I did something similar a while back to ensure we were keeping up with security updates. It's all manual, though: I can't help you automate it but I can tell you how long it took me and give an example of what I ended up using.
The initial setup took a couple days (we use > 75 libraries), and since then it's just been an hour or less per week to maintain it (not counting the time to actually update the libraries we use). I ended up with a matrix in a spreadsheet, with a row for each library we used. Then the columns were:
- version we use
- last version I checked
- NEWS file (any issues I identified from scanning the NEWS or other readme files provided by the library)
- CVEs (known to exist in our version)
- latest version available from our vendor (we don't pull directly from upstream)

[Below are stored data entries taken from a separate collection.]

Simulation summary

GFN1-xTB (tight binding) predicts that TiSi4C5 (I-4) (+2.4% biaxial strain in the (001) plane) has a volume per atom of 11.6 Å³/atom.
DFT (PBEsol) predicts that CsSnCl3 (I4/mcm) has a volume per atom of 33.1 Å³/atom. In experiments on CsSnCl3 (Pm-3m), the volume is 33.35 Å³/atom (diffraction).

Calculated properties

* ScZrZn2 [No. 63], (0 1 0)-oriented surface, t_film = 14.0 Å: HSE (remark: doubtful: it includes the strain energy of another functional's geometry) surface energy per unit area 1.64 J m⁻²
* In5Al [No. 65]: optPBE-vdW (remark: doubtful) D(E) averaged from about 0.4 eV below to about 0.4 eV above EF 0.482 states/eV per atom
* V5Al2C3 [No. 166], neutral C_{i} center, 40-atom simulation cell, with respect to the elemental phases: HSE (remark: doubtful: it includes the strain energy of another functional's geometry) defect formation enthalpy ΔHf 1.99 eV
* Hf5Co2Sb [No. 69], Mo_{Hf} center (3-fold site), site fraction 1/20: PET-OMAD-S (machine-learned potential) energy of substitution 1.11 eV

DFT results

With DFT (r2SCAN), we obtain for a neutral missing niobium atom (v_Nb) (site 2 of 4) in Nb₄WCN₄ in P3m1, #156 (40-atom cell) a density of states within about 0.4 eV of the Fermi level of 0.145 states/eV per atom.
Calculations on the (110) facet of monoclinic GaAlO₃ (5.8 Å film) with DFT (PBE) yield an electron affinity of 3.99 eV.
Calculations on BiSb₃Se₂Te₄ in Cm, #8 with MACE-MPA-0 (machine-learned potential) yield a volume of 33.5 Å³ per atom.
With SevenNet-l3i5 (machine-learned potential), we obtain for YNbO₄ (yttrium niobate) in P2₁, #4 a volume of 12.5 Å³ per atom. As measured, YNbO4 (C2/c) has a volume of 12.22 Å³/atom (diffraction).
Calculations on a neutral yttrium-on-scandium antisite defect (Y_Sc) in ordered YSc₀.₅In₀.₅N₂ in I4̄m2, #119 (32-atom cell, from the pure elements) with DFT (PBE) yield a defect formation energy of 0.18 eV.
With DFT (LDA), we obtain for the (110) facet of antifluorite sodium telluride (7.8 Å film) an electron affinity of 3.03 eV.
Calculations on MgZnSi2O6 in R3 with rigid-ion Morse (force field) yield a volume of 9.2 Å³ per atom.
With DFT (r2SCAN), we obtain for the (100) facet of SnSi₂CGe₂ in I4̄m2, #119 (3.7 Å film) (remark: doubtful) a density of states within about 0.2 eV of the Fermi level of 0.100 states/eV per atom.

DFT results

* ordered K0.4Li0.6I in No. 12: HSE mean distance from K to its 7 nearest neighbours 3.636 Å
DFT-PBEsol predicts that L12 Pd<sub>3</sub>Sc has an elastic stiffness constant C<sub>44</sub> of 96.68 GPa, a Poisson's ratio (Voigt–Reuss–Hill average) of 0.315, an aggregate compressional wave velocity V<sub>P</sub> of 5.174 km/s, a S-wave velocity of the polycrystalline material of 2.690 km/s and an elastic Debye temperature θ<sub>D</sub> of 360.8 K. MACE-MPA-0 (machine-learned potential) gives CoMoSi4 (P4/mmm) a bulk modulus K of 237 GPa. DFT-PBEsol gives MgSiSe3 (R-3) a theoretical minimum direct band gap of 0.992 eV. DFT-PBEsol gives NbIr (P4/mmm) an elastic stiffness constant C<sub>13</sub> of 214.6 GPa, an elastic stiffness constant C<sub>33</sub> of 465.5 GPa, an elastic stiffness constant C<sub>44</sub> of 146.2 GPa, a Poisson's ratio (Voigt–Reuss–Hill average) of 0.323, an aggregate compressional wave velocity V<sub>P</sub> of 5.354 km/s and a S-wave velocity of the polycrystalline material of 2.739 km/s. DFT-PBEsol gives D022 TiAl3 (I4/mmm) (-1% uniaxial strain along [110]) a cell length a of 3.798 Å, a c of 8.564 Å, a density of 3.463 g/cm³, an average distance from each atom to its closest neighbor of 2.672 Å, a shortest center-to-vertex distance in the Al coordination polyhedron of 2.672 Å and a largest Al–ligand distance in the first coordination shell of 2.862 Å. Measurements on unstrained TiAl3 (I4/mmm) find a = 3.848, c = 8.596 Å and a density of 3.4 g/cm³. DFT-PBEsol predicts that CsCl-type OsTi has a volume per atom of 14.3 Å^3/atom. Experimentally, it has a volume of 14.61 Å³/atom (diffraction). DFT-PBEsol gives cubic IK (Fm-3m, cubic) (under 1 GPa pressure) a cell length a of 6.855 Å, a density of 3.423 g/cm³, an average distance from each atom to its closest neighbor of 3.427 Å, a shortest center-to-vertex distance in the K coordination polyhedron of 3.427 Å, a largest K–ligand distance in the first coordination shell of 3.427 Å and a volumetric change of -6.693 %. In the lab, IK (Fm-3m) at ambient pressure shows a = 7.066 Å (starting material, X-ray diffraction) and a density of 3.127 g/cm³ (single crystal). GW (G0W0@PBE) gives cubic BN a theoretical energy band gap of 6.13 eV. Experimentally, BN (F-43m) has a band gap of 6.4 eV (cubic).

Calculations on CaPb2Sb2 (P-3m1) with PBEsol yield a mass per unit volume of 7.033 g/cm3, a mean NN distance of 3.186 angstrom, an a of 5.280 angstrom, a cell length c of 6.827 angstrom and an avg. NN distance at the Pb site (4 neighbors) of 3.144 angstrom. With PBEsol, we obtain for Co2InP (P2_1, no. 4) a mass per unit volume of 8.109 g/cm3, a mean NN distance of 2.233 angstrom, an a of 4.520 angstrom, a lattice constant b of 4.514 angstrom, a cell length c of 5.296 angstrom and an angle between the a and c axes of the conventional cell of 92.15 degrees. With PBE, we obtain for TaTi3Si2Ge2 (Pmmm, no. 47) (-1.5% biaxial strain in the (100) plane) an a of 3.707 angstrom, a lattice constant b of 4.510 angstrom, a cell length c of 7.427 angstrom, a mass per unit volume of 7.034 g/cm3, a mean NN distance of 2.615 angstrom and a shortest Ta–X distance (X in the first shell) of 2.656 angstrom. With SevenNet-l3i5 (machine-learned potential), we obtain for Ag2TaNbO6 (C2) a formation enthalpy of -1.87 eV atom⁻¹. With PBE0, we obtain for Sc5Al3N8 (R-3m) a calculated VBM–CBM gap of 2.17 eV. Calculations on C54 TiSi2 (Fddd) (at 7.5 GPa) with PBE yield a mean density of states in a window of roughly ±0.2 eV centred on EF of 0.357 states/eV per atom. With PW91, we obtain for PbF2 (Fm-3m) a mean clamped-ion dielectric constant of 3.223, an isotropically averaged refractive index n(λ → ∞) of 1.795 and a Δn (ne − no) of 0.000. When it is measured, the electronic permittivity is 2.9 (fluorite, approximate value) and the refractive index is 1.767 (CaF2 type, at 589 nm). With PBE, we obtain for Sc2Zn2CP2 (P-6m2, no. 187) (-1.2% biaxial strain in the (0001) plane) a lattice strain perpendicular to the (0001) planes of 0.346 %.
Computed values

* hydroxylated α-Al2O3(0001) (15.3 bridging OH/nm²), band of the bend of OH bonded to two Al (the 2nd highest in wavenumber of 3 such; one mode per cell) at the reacting site before the step O-H* + Hf(MeCp)2Me(OMe) → O-Hf(MeCp)2(OMe)* + CH4, lateral cell size 1.4 nm²: r2SCAN+rVV10 (remark: not checked against measurements; less sure, as it couples to atoms that were held) IR band intensity per simulation cell (electric field along the surface normal) 0.1 km/mol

First-principles data

With HSE06, we obtain for Ti_Nb in hexagonal HfNbCS (space group P-6m2) (1/8 substitution) an energy of substitution of -0.87 eV. With r²SCAN+rVV10, we obtain for a CaIrO3-type NaCoF3(110) slab (slab thickness = 5.7 Å) (remark: doubtful: it includes the strain energy of another functional's geometry) an E_surf of 0.74 J/m^2.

{"formula": "Ba2Pd6AgSb", "sg": "C2/m", "xc": "r2SCAN", "avg. Bader vol. (Ba) [Å3]": 27.1, "avg. Bader vol. (Pd) [Å3]": 22.2, "avg. Bader vol. (Ag) [Å3]": 22.4, "avg. Bader vol. (Sb) [Å3]": 23.6}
- InGa2AsNSb in P1: DFT-HSE06 (remark: doubtful: it includes the strain energy of another functional's geometry) mixing enthalpy with respect to Cm InGa2As2Sb and Cm InGa2N2Sb 10.66 meV/atom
| Crystal | Symmetry | Case | Functional | Remark | Result | lab value |
|---|---|---|---|---|---|---|
| orthorhombic Li$_6$SbAs | Amm2 | - | rev-vdW-DF2 | doubtful: it includes the strain energy of another functional's geometry | E$_{mix}$ (ref. Li$_3$Sb and Li$_3$As, both P63/mmc) 10.57 meV atom⁻¹ | - |
| monoclinic HfZrSe$_3$Te | Pm | two-dimensional crystal, 2-layer | DFT (LDA) | - | energy of cleavage 0.31 J/m² | - |
| Y2BiSb3O8Br2 | I4mm | - | DFT (r2SCAN) | - | heat of formation -2.19 eV/atom | - |
| trigonal FeCoNi | P3m1 | - | DFT (PBEsol) | - | bulk modulus B$_0$ 198 GPa | FeCoNi (alloy, Fm-3m): bulk modulus 177 GPa (from single-crystal sound velocities) |
| Ti3CoPd2Ge3 | Amm2 | (010) surface, 17.2 Å film | DFT (r2SCAN) | - | specific surface energy 2.06 J/m² | - |
| orthorhombic PbSbO$_2$Cl (1 0 0) | Cmcm | slab thickness = 5.7 Å | hybrid DFT (HSE06) | - | computed E$_g$ (direct) 2.869 eV | - |
| wurtzite CdSe | P63mc | (10-10) surface, 7.4 Å film | DFT (PBE) | - | valence band maximum below the vacuum level 5.65 eV | CdSe (wurtzite, P63mc): ionisation energy 6.62 eV (photothreshold) |
| Sb2Se2Te | R-3m | sheet, 3 layers | PBE+D3(BJ) | - | valence band maximum below the vacuum level 5.02 eV | - |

Calculations on the point defect Hf$_{\mathrm{Ta}}$ in Li$_{2}$TaSbO$_{6}$ (space group R3, rhombohedral) (substituted fraction x = 1/4) with PBEsol yield a M$_{tot}$ per cell of 0.997 μ_B and a highest spin magnetic moment among all atomic sites of 0.075 μ_B. With TASK, we obtain for the neutral point defect P$_{\mathrm{Ga}}$ (site 3 of 6) in Ga$_{3}$PAs$_{2}$ (space group P3m1, trigonal) (36-site supercell) a M$_{tot}$ per cell of 0.000 μ_B and a highest spin magnetic moment among all atomic sites of 0.000 μ_B.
Calculated properties

With the study of doping limits (r2SCAN, against HSE06's band edges), we obtain for Ba2CaSeO6 (space group Fm-3m) a p-type doping limit above the valence-band top of 0.89 eV, a n-type doping limit below the conduction-band bottom of 1.54 eV and a lower doping limit of 0.89 eV.

With HSE06, we obtain for Er6PtCl10 (space group P-1) (remark: 4f levels left out) a computed least direct gap of 1.36 eV and a computed band gap with spin-orbit coupling of 1.15 eV.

Simulation summary

r²SCAN predicts that Ca9Pd (space group Cmcm) has a mean atomic volume of 39 Å³ per atom.

r²SCAN gives MnNi2Al3 (space group Cmmm) a mean atomic volume of 12 Å³ per atom.

r²SCAN+rVV10 gives LiCu3Bi8Te2 (space group R3m) a mean atomic volume of 29 Å³ per atom.

MS2 gives SrYAlTiO6 (space group Pc) a mean atomic volume of 11 Å³ per atom.

HSE06 gives RbSnGeSbTe (space group P4_2) a mean atomic volume of 36 Å³ per atom.

r²SCAN+rVV10 predicts that RbSi3As3 (space group Pmn2_1) has a mean atomic volume of 26 Å³ per atom.

r²SCAN+rVV10 predicts that ordered Mg0.75Cd0.25Po (space group P-3m1) has a mean atomic volume of 29 Å³ per atom.

r²SCAN+D4 predicts that AlVO4 (space group P3121) has a mean atomic volume of 15 Å³ per atom.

{"formula": "AlB2-type chromium diboride", "case": "+0.75% shear strain between [1-100] and [11-20]", "xc": "PBEsol", "lowest Γ-point phonon frequency excluding acoustic modes (imaginary reported as negative) [cm⁻¹]": 424.5}
{"formula": "Na2InNbO4", "sg": "I-42m", "xc": "r2SCAN+D3(BJ)", "lowest Γ-point phonon frequency excluding acoustic modes (imaginary reported as negative) [cm⁻¹]": -131.5, "average ε_∞": 4.110, "directionally averaged long-wavelength refractive index": 2.027, "Δn (n_e − n_o)": -0.038}
{"formula": "Pb7Se2Te5", "sg": "C2/m", "xc": "MACE-MPA-0 (machine-learned potential)", "lowest Γ-point phonon frequency excluding acoustic modes (imaginary reported as negative) [cm⁻¹]": 11.60}
{"formula": "Rb2HgSe2", "sg": "I4/mmm", "xc": "PBEsol", "lowest Γ-point phonon frequency excluding acoustic modes (imaginary reported as negative) [cm⁻¹]": 11.85, "average ε_∞": 3.564, "direction-averaged lattice contribution to the thermal conductivity at room temperature [W m⁻¹ K⁻¹]": 1.039, "phonon thermal conductivity perpendicular to the c-axis at room temperature [W m⁻¹ K⁻¹]": 1.194, "lattice contribution to the c-axis thermal conductivity at room temperature [W m⁻¹ K⁻¹]": 0.730, "mean κ_lat of the monoisotopic crystal at room temperature [W m⁻¹ K⁻¹]": 1.041}
{"formula": "KTaF6", "sg": "Fm-3m", "case": "on the lattice of RbTaF6", "xc": "PET-MAD-S 1.6 (machine-learned potential)", "lowest Γ-point phonon frequency excluding acoustic modes (imaginary reported as negative) [cm⁻¹]": 80.41}
{"formula": "BaBiAsO6", "sg": "P312", "xc": "BEEF-vdW", "lowest Γ-point phonon frequency excluding acoustic modes (imaginary reported as negative) [cm⁻¹]": 86.41}
{"formula": "8H-zinc(II) sulfide", "case": "-2.4% biaxial strain in the (10-10) plane", "xc": "r²SCAN", "lowest Γ-point phonon frequency excluding acoustic modes (imaginary reported as negative) [cm⁻¹]": 32.38}
{"formula": "BaSr3Zn4In4", "sg": "Pm", "xc": "PET-OMat-S (machine-learned potential)", "lowest Γ-point phonon frequency excluding acoustic modes (imaginary reported as negative) [cm⁻¹]": 41.51}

* YSc2GaN4 (Cmmm, No. 65): r²SCAN (remark: without LO-TO splitting) highest zone-center phonon 627 cm-1
* ScZrZn2 (Fm-3m, No. 225): MACE-MPA-0 (machine-learned potential) formation energy -0.31 eV/atom
* Rb2MgCdF6 (Fm-3m): r²SCAN volume 15.1 Å³/atom
* ordered In0.2Al0.8P0.8As0.2 (R3m, No. 160), +2% uniaxial strain along [1-100], other dimensions held: r²SCAN energy relative to the unstrained cell 4.073 meV/atom, uniaxial stress, positive in tension 2.932 GPa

Task: estimate the ωB97M-V//ωB97X-D3(BJ) result for gas-phase fragmentation of the TaCl₄(NH₂)⁻ anion to TaCl₃(NH₂)⁻ and atomic chlorine (remark: not checked against measurements; spin-contaminated).
Answer: E_diss at 0 K 4.71 eV

Task: estimate the ωB97M-V//ωB97X-D3(BJ) result for gas-phase fragmentation of the SnFI⁻ anion to SnF⁻ and atomic iodine (remark: not checked against measurements).
Answer: E_diss at 0 K 3.20 eV

Q: What does ωB97M-V//ωB97X-D3(BJ) give for the gas-phase dissociation Mo(allyl)(CO)2⁺ → Mo(CO)2 + allyl⁺ (remark: not checked against measurements; a ground state's spin is unsure)?
A: The E_diss at 0 K is 4.40 eV.

Q: What does ωB97M-V//ωB97X-D3(BJ) give for the gas-phase dissociation MoCpH⁻ → MoH⁻ + Cp (remark: not checked against measurements; a ground state's spin is unsure)?
A: The E_diss at 0 K is 3.44 eV.

Q: What does ωB97M-V//ωB97X-D3(BJ) give for the gas-phase dissociation ZnCl(OtBu)⁻ → Zn(OtBu)⁻ + Cl (remark: not checked against measurements)?
A: The E_diss at 0 K is 3.58 eV.

Q: What does ωB97M-V//ωB97X-D3(BJ) give for the gas-phase dissociation CuCp(OH)⁺ → CuCp + OH⁺ (remark: not checked against measurements; the double hybrid and the other functionals disagree)?
A: The E_diss at 0 K is 7.57 eV.

Task: estimate the ωB97M-V//ωB97X-D3(BJ) result for the gas-phase reaction IrCl₃(OH)⁻ → IrCl₃⁻ + OH (remark: not checked against measurements; a ground state's spin is unsure).
Answer: E_diss at 0 K 3.29 eV

Q: What does ωB97M-V//ωB97X-D3(BJ) give for gas-phase fragmentation of the SiHF⁻ anion to SiH⁻ and atomic fluorine (remark: not checked against measurements)?
A: The E_diss at 0 K is 5.71 eV.

Task: estimate the ωB97M-V//ωB97X-D3(BJ) result for the gas-phase dissociation HfCl3(OEt)⁺ → HfCl2(OEt) + Cl⁺ (remark: not checked against measurements).
Answer: E_diss at 0 K 7.97 eV

Q: What does ωB97M-V//ωB97X-D3(BJ) give for the gas-phase dissociation SF5Cl⁻ → SF5⁻ + Cl (remark: not checked against measurements)?
A: The E_diss at 0 K is 1.04 eV.

Q: What does ωB97M-V//ωB97X-D3(BJ) give for the gas-phase dissociation Mo(Me-amd)⁺ → Mo⁺ + Me-amd (Me-amd: N,N'-dimethylacetamidinato) (remark: not checked against measurements)?
A: The E_diss at 0 K is 4.41 eV.

Task: estimate the ωB97M-V//ωB97X-D3(BJ) result for the gas-phase reaction MoO₂Cl₂(OH₂)⁻ (weakly bound complex) → MoO₂Cl₂⁻ + H₂O (remark: not checked against measurements).
Answer: E_diss at 0 K 0.39 eV

Task: estimate the ωB97M-V//ωB97X-D3(BJ) result for the gas-phase dissociation Ti(NH2)3(NMe2)⁺ → Ti(NH2)2(NMe2)⁺ + NH2 (remark: not checked against measurements).
Answer: E_diss at 0 K 2.59 eV

Q: What does ωB97M-V//ωB97X-D3(BJ) give for the gas-phase dissociation TiCl3(OEt)⁻ → TiCl2(OEt) + Cl⁻ (remark: not checked against measurements)?
A: The E_diss at 0 K is 2.63 eV.

Task: estimate the ωB97M-V//ωB97X-D3(BJ) result for gas-phase fragmentation of the WOF₄(AsH₃)⁻ anion to WOF₃(AsH₃)⁻ and atomic fluorine (remark: not checked against measurements; a ground state's spin is unsure).
Answer: E_diss at 0 K 6.02 eV

Q: What does ωB97M-V//ωB97X-D3(BJ) give for the gas-phase dissociation Sb(OMe)3⁻ → Sb(OMe)2⁻ + OCH3 (remark: not checked against measurements)?
A: The E_diss at 0 K is 2.20 eV.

{"formula": "4H-SiC", "case": "B_C, 4H polytype, charge +1, spin 1, on the quasi-cubic site of C, about Cs symmetry, nucleus: C with 4 Si at 1.89 to 1.90 Å, 3.08 Å from the atom with the most spin, mean of 2 alike", "xc": "r2SCAN on HSE06 geometries", "remark": "the ground state is unsure; in a test radical the isotropic part was over 25% off the all-electron value", "¹³C Fermi contact term a [MHz]": 10.3, "¹³C anisotropic hyperfine parameter b (A∥ = a + 2b) [MHz]": 4.85}
{"formula": "C", "sg": "Fd-3m", "case": "interstitial C next to interstitial H, charge 0, spin 1/2, about Cs symmetry, nucleus: C with 3 C at 1.32 to 1.42 Å, part of the defect and with the most spin", "xc": "hybrid DFT (HSE06)", "¹³C Fermi contact term a [MHz]": 87.9, "¹³C anisotropic hyperfine parameter b (A∥ = a + 2b) [MHz]": 79.7, "spin density integrated over the atom's Voronoi cell [electrons]": 0.667, "s contribution to the site's PAW-sphere spin magnetisation [electrons]": 0.026, "atomic p spin population ρ_p (PAW sphere) [electrons]": 0.430}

With r2SCAN+rVV10, we obtain for one H2O molecule in amorphous Si4O5N2 (at one cell's lowest site, centred 2.82 Å from the nearest atom of the undisturbed glass, closest contact H to O 2.04 Å, at rest) (remark: a learned potential made the glass; for the intact gas, which may also react with the glass) a harmonic wavenumber of the guest with the glass held still (highest mode) of 3770 cm-1, a harmonic wavenumber of the guest with the glass held still (2nd highest mode) of 3690 cm-1, a harmonic wavenumber of the guest with the glass held still (3rd highest mode) of 1640 cm-1, a harmonic wavenumber of the guest with the glass held still (4th highest mode) of 510 cm-1, a harmonic wavenumber of the guest with the glass held still (5th highest mode) of 430 cm-1 and a harmonic wavenumber of the guest with the glass held still (6th highest mode) of 310 cm-1.

Calculations on one H2 molecule in low-density non-crystalline SiO2 (transition-state structure in the ring of 10 Si and 10 O forming one cell's limiting constriction, whose centre lies 2.84 Å from the nearest atom of the undistorted network, shortest contact 2.56 Å from guest H to host O) with r2SCAN+rVV10 (remark: the glass is a bond-switching model; the top is approximate, as no saddle converged) yield a harmonic wavenumber of the guest with the glass held still (highest mode) of 4390 cm-1, a harmonic wavenumber of the guest with the glass held still (2nd highest mode) of 310 cm-1, a harmonic wavenumber of the guest with the glass held still (3rd highest mode) of 180 cm-1 and a harmonic wavenumber of the guest with the glass held still (4th highest mode) of 150 cm-1.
compound; space group; system; method; result
Ga2AlPAs2; Cm; Se substitutional on As (Se_As), substitution level 1/10; r²SCAN; "a 6.865 Å; cell parameter along the b axis 11.91 Å; unit-cell parameter c 3.958 Å; average bond length at the dopant site (4 nearest neighbors) 2.551 Å; volumetric strain based on volume per atom 0.473 %"
Zr3PtCu2Al3(10-10); P-62m; film thickness 5.7 Å; HSE12s; electronic density of states near the Fermi level (within about 0.2 eV) 0.738 states/eV per atom
In3Ga3N3PAs2; P1; -; GGA-PBEsol; "electronic density of states near the Fermi level (within about 0.4 eV) 0.187 states/eV per atom; energy of mixing ΔE_mix (reference states: In6N3PAs2 and Ga6N3PAs2, both in space group P31m) 51.52 meV per atom"
Rh4Ni3Ge(100); I4/mmm; film thickness 3.8 Å; HSE; calculated bandgap energy 0.00 eV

DFT results

(100)-oriented YCo2Ga2 surface (space group P4/nmm), 8.1 Å film
functional: TM
density of states within about 0.2 eV of the Fermi energy: 0.888 states/eV per atom
near-E_F spin polarization: -10.09 %
maximum local spin moment: 1.400 μ_B

PdAl2, (110)-oriented film, about 15 Å thick
functional: HSE
density of states within about 0.2 eV of the Fermi energy: 0.324 states/eV per atom

(010)-oriented RuPtO4 surface (space group P21/c), 4.5 Å film
functional: TM
density of states within about 0.2 eV of the Fermi energy: 0.757 states/eV per atom

(101)-oriented Nb2Pt surface (space group I4/mcm), 12.0 Å film
functional: HISS
density of states within about 0.2 eV of the Fermi energy: 0.731 states/eV per atom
First-principles data

InGaZnO4 (amorphous, low density, 5.24 g/cm³), Zn atom (bonded to 4 O at 1.90 to 2.28 Å), defect-free quenched configuration #7; r2SCAN (remark: such values missed their lab check; a learned potential made the glass); ⁶⁷Zn quadrupolar coupling constant C_Q 29.4 MHz; electric field gradient asymmetry parameter 0.47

Calculated properties

GGA-PBEsol predicts that a single Pt adatom atop a coherently strained Ag monolayer on Pt(111) (remark: the added element's arrangement is assumed) has a minimum adatom–Ag distance at the TS of the lowest-barrier hop of 2.56 Å, a h$_{TS}$ of the easiest hop (zero at the clean surface's outermost atom) of 1.98 Å, a Bader charge at the transition state of the lowest-barrier hop of -0.32 e and an abs(m$_s$) of the adatom from Hirshfeld partitioning, saddle point of the lowest-barrier hop of 0.00 μ_B.
r²SCAN+rVV10 predicts that a single Ni adatom on Ag(111) has a minimum adatom–Ag distance in the ground-state adsorption geometry of 2.53 Å, a height h at the preferred adsorption site, above the top atom of the clean surface of 1.86 Å, a net atomic charge from Bader analysis at the most stable site of 0.12 e, an adatom local spin magnetic moment, magnitude, by Hirshfeld analysis at the energetically most favourable site of 1.10 μ_B and a hcp-hollow energy minus fcc-hollow energy of 0.010 eV.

Simulation summary

Formula & Space group & Case & Functional & Remark & G_ball/W (ΔEF = -0.2 eV) [G₀/nm] & G_ball/W (ΔEF = -0.1 eV) [G₀/nm] & G_ball/W (ΔEF = +0.1 eV) [G₀/nm] & G_ball/W (ΔEF = +0.2 eV) [G₀/nm] \\
\hline
cubic Al & Fm-3m & suspended (111)-oriented film, 0.69 nm in thickness,, 3-atomic-layer slab, ordered F adsorption on the top side at a coverage of 7.3 × 10¹⁴ atoms/cm², conduction along [10-1] at 300 K & PBEsol on rescaled r²SCAN geometries & not checked against measurements; partly reconstructed from the ideal cut & 13.1 & 13.5 & 14.0 & 14.3 \\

Compound  System  Theory  (ρλ)_ab [10⁻¹⁶ Ω m²]  ρ_0λ along c [10⁻¹⁶ Ω m²]
full-Heusler LiPd2Ge  -3% [001] uniaxial strain  r2SCAN  7.523  8.560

Simulation summary

Crystal; Symmetry; Case; Functional; WF [eV]
ThMgPb(110) surface; I4/mmm, No. 139; -; r2SCAN; 3.6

- status, which says "OK" if NEWS and CVEs are empty and latest-version-checked matches latest-version-available, or I manually set it to some other status like "needs future fix" or whatever is appropriate
- notes
I filled out the table with our libraries and their versions, then downloaded the full CVE database in text format and used a good text editor to search it for each of our applications. If there were any CVEs for our libraries I listed them in the CVE column and added notes about the version where they were fixed and/or why they applied to us (or in the case of some well-known CVEs, why they didn't).
I also skimmed the NEWS files for most of the libraries that had newer versions available than what we were using, though I gave up on that after a while when it didn't yield anything useful that wasn't already captured in a CVE.
Then I subscribed to an RSS feed of newly-categorized CVEs. It's fairly low-volume, though bursty, so when new CVEs come in I quickly scan them for issues and update my spreadsheet if there's anything that applies to us.
I also made a cron job to scan a different list of newly-filed CVEs, but that didn't seem to add any value beyond what the NVD RSS feed provided.